THE TASK:
List every person other than Jefferson who is named in the document excerpt about the Rockfish Gap meeting, including the note at its end.
(DOCUMENT EXCERPT Opens)
Jefferson, who did go to Poplar Forest as planned, arrived back at Monticello on Saturday
18 July to find the buildings for the college coming on "with some spirit." He immediately
begin preparing for his journey the next week to Rockfish Gap in eastern Augusta County,
where the commissioners appointed to report to the legislature were to determine, in his
words, whether the Central College "ought not to be adopted for the University."[121]
Jefferson met from 1 to 4 August 1818 with nearly two dozen distinguished Virginians
(three commissioners failed to show) at the tavern at Rockfish Gap in the Blue Ridge
Mountains.[122] "It was convenient to me to send a mattrass & trussels for myself," he
informed a Mr. Barnet, and he requested "ever so small a lodging room to myself."[123]
Thanks to Jefferson's "shrewd preparation" during the spring and summer, the meeting at
Rockfish Gap became a triumphal turning point;[124] the commissioners divided along
sectional lines, choosing for the university the eventual site of the Central College
in Charlottesville as a "convenient & proper" place to establish the University of Virginia over
either a Staunton or Lexington location.[125] Jefferson, jubilant that the vote was 16 to 5 in
favor of his college, wrote his daughter, Martha, on the last day of the meeting: "I have
never seen business done with so much order, harmony, nor in abler nor pleasanter society.
We have been well served too. Excellent rooms, every one his bed, a table altho' not elegant,
yet plentiful and satisfactory. I proceed today with Judge Stuart to Staunton."[126]

 
[121]

121. TJ to Robert Walsh, 20 July 1818, DLC:TJ.
(DOCUMENT EXCERPT Closes)
(MATERIAL PROVIDED Opens)
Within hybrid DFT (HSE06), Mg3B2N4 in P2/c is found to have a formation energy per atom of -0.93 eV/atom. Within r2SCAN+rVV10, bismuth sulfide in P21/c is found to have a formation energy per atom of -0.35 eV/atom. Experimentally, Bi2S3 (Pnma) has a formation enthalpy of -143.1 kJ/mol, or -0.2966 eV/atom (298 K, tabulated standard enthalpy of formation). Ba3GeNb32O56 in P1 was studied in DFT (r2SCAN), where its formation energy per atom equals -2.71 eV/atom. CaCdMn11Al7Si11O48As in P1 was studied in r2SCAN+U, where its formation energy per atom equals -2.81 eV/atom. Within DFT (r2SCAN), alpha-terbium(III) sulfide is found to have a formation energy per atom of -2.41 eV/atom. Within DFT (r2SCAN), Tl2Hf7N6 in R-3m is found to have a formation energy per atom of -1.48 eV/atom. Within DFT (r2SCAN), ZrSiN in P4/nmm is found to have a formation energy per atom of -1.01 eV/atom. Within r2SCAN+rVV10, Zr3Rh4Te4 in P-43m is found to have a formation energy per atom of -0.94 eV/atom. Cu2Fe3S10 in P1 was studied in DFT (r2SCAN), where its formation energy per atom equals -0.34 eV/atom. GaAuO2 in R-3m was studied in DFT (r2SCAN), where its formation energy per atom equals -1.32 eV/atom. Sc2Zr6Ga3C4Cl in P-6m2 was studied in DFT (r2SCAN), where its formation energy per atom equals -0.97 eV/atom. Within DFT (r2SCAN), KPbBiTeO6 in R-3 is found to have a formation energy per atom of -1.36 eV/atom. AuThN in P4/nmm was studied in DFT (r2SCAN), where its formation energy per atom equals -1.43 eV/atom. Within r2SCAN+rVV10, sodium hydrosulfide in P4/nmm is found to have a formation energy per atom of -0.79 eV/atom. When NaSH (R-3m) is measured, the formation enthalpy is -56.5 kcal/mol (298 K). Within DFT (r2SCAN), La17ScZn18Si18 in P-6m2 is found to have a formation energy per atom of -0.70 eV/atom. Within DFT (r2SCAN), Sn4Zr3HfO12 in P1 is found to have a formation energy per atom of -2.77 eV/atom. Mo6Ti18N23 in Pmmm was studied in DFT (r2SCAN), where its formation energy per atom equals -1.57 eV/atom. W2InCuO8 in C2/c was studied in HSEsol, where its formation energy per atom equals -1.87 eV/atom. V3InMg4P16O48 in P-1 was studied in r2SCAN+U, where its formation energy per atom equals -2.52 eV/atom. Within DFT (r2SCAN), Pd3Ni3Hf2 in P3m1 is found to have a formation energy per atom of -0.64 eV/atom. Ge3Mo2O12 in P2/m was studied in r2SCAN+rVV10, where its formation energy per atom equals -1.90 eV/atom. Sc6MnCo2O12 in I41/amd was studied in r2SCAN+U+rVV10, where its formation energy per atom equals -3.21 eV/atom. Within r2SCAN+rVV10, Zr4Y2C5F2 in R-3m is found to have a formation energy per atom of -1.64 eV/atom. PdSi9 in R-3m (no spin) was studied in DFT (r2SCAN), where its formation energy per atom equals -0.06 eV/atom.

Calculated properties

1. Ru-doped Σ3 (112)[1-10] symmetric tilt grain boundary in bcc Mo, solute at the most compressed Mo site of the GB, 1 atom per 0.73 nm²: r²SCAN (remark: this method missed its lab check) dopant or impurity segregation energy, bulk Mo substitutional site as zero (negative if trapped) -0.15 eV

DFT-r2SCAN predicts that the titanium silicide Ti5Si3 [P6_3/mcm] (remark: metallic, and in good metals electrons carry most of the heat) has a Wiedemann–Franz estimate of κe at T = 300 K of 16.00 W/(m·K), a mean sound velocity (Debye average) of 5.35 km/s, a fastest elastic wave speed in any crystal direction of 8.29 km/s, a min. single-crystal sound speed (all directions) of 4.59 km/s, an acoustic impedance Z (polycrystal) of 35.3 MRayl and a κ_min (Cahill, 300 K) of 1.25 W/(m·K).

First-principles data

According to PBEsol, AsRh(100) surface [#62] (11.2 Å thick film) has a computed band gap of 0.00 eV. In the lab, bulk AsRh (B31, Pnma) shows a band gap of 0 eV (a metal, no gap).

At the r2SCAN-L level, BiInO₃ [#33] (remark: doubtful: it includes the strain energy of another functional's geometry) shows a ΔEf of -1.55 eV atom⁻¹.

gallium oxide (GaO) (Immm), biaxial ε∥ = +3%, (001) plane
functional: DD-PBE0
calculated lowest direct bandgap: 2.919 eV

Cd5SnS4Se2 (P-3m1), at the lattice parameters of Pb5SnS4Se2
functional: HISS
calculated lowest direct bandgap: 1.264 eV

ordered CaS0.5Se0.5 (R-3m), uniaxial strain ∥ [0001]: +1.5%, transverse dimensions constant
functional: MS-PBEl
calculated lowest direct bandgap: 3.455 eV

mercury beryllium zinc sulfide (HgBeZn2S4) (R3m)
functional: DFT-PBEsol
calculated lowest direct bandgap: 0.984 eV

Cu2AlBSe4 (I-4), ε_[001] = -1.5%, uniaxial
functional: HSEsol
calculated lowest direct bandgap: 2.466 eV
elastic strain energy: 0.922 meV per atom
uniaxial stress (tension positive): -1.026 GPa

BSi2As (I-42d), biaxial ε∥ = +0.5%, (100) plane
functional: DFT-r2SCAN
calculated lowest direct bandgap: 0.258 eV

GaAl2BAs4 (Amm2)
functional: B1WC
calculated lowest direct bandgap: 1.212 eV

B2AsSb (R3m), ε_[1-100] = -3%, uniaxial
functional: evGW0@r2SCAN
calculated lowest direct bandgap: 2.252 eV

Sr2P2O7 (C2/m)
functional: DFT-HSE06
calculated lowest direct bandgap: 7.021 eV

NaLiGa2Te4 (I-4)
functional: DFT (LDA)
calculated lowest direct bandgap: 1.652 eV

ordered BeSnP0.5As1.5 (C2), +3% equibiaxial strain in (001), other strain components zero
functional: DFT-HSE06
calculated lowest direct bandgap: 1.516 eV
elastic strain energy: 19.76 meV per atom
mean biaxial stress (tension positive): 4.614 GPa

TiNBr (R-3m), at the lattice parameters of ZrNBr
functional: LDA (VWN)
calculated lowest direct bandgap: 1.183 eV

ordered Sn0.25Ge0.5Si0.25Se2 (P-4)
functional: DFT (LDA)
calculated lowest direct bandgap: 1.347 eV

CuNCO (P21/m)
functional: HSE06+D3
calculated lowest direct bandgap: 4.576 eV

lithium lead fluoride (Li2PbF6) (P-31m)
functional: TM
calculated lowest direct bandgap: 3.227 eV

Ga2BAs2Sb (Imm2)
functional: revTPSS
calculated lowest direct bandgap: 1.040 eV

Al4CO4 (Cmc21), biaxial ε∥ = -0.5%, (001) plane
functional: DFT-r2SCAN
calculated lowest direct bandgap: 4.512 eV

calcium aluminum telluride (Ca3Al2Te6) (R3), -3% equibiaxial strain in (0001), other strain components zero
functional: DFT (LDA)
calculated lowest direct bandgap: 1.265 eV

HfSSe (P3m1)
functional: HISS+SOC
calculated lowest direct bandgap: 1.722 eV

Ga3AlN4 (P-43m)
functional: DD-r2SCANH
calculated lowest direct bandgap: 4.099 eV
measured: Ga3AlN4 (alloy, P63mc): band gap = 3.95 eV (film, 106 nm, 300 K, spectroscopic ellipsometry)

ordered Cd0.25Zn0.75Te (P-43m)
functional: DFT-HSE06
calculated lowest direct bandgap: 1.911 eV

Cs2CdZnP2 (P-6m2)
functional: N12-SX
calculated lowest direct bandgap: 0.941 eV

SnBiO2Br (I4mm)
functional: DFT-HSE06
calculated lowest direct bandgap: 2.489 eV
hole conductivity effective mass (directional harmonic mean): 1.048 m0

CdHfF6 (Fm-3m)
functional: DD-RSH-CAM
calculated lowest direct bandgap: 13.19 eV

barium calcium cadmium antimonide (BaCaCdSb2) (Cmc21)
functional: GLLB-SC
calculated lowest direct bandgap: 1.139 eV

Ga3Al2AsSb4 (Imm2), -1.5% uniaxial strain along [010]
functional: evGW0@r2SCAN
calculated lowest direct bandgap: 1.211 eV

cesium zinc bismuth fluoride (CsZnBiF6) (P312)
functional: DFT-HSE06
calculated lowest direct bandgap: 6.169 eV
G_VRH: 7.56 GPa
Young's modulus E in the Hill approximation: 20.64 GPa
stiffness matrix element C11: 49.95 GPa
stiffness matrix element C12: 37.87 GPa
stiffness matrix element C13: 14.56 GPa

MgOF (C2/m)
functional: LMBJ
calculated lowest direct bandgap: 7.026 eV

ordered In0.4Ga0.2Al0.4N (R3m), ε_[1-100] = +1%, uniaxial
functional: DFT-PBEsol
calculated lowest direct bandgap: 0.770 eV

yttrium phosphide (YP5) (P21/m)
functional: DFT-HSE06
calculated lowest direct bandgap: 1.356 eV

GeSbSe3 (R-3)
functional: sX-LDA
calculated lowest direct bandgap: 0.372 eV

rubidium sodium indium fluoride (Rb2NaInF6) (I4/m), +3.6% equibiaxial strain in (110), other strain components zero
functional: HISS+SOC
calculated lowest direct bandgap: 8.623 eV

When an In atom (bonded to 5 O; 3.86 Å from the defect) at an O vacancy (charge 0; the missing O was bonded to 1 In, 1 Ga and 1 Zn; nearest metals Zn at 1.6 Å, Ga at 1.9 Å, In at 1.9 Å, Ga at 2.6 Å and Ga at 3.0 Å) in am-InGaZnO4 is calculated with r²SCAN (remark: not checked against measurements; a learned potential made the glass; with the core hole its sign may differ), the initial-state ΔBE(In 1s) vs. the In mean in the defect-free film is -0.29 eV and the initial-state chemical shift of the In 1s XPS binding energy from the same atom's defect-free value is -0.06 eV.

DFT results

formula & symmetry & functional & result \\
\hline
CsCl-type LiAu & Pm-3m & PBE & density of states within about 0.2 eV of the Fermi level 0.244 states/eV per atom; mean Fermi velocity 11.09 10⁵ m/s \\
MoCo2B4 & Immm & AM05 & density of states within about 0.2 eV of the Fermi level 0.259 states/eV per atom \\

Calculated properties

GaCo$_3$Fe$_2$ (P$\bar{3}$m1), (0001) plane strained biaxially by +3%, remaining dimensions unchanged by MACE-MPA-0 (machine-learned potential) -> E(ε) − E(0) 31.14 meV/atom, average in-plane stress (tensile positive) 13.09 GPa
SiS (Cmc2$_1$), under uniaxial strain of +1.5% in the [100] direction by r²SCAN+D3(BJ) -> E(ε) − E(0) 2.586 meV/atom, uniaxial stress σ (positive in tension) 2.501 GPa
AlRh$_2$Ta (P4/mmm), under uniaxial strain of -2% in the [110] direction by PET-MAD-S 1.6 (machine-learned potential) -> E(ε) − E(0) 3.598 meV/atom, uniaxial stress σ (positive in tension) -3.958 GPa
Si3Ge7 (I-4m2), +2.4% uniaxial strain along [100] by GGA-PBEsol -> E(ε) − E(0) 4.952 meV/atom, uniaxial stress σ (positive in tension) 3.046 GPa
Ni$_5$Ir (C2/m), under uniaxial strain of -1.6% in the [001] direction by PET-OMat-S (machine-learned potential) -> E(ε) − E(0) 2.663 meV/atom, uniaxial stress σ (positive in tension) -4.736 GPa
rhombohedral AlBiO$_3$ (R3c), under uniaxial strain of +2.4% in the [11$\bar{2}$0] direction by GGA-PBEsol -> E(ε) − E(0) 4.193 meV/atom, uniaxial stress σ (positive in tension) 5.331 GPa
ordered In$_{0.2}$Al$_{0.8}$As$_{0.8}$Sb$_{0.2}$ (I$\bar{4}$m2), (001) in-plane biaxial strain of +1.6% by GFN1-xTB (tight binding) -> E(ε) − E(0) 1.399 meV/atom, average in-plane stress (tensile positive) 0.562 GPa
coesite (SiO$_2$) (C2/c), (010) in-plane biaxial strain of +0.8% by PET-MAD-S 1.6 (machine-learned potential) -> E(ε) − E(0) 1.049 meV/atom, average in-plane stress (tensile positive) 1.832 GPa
(MATERIAL PROVIDED Closes)
WRITTEN RESPONSE:
Mr. Barnet, Martha, Judge Stuart, Robert Walsh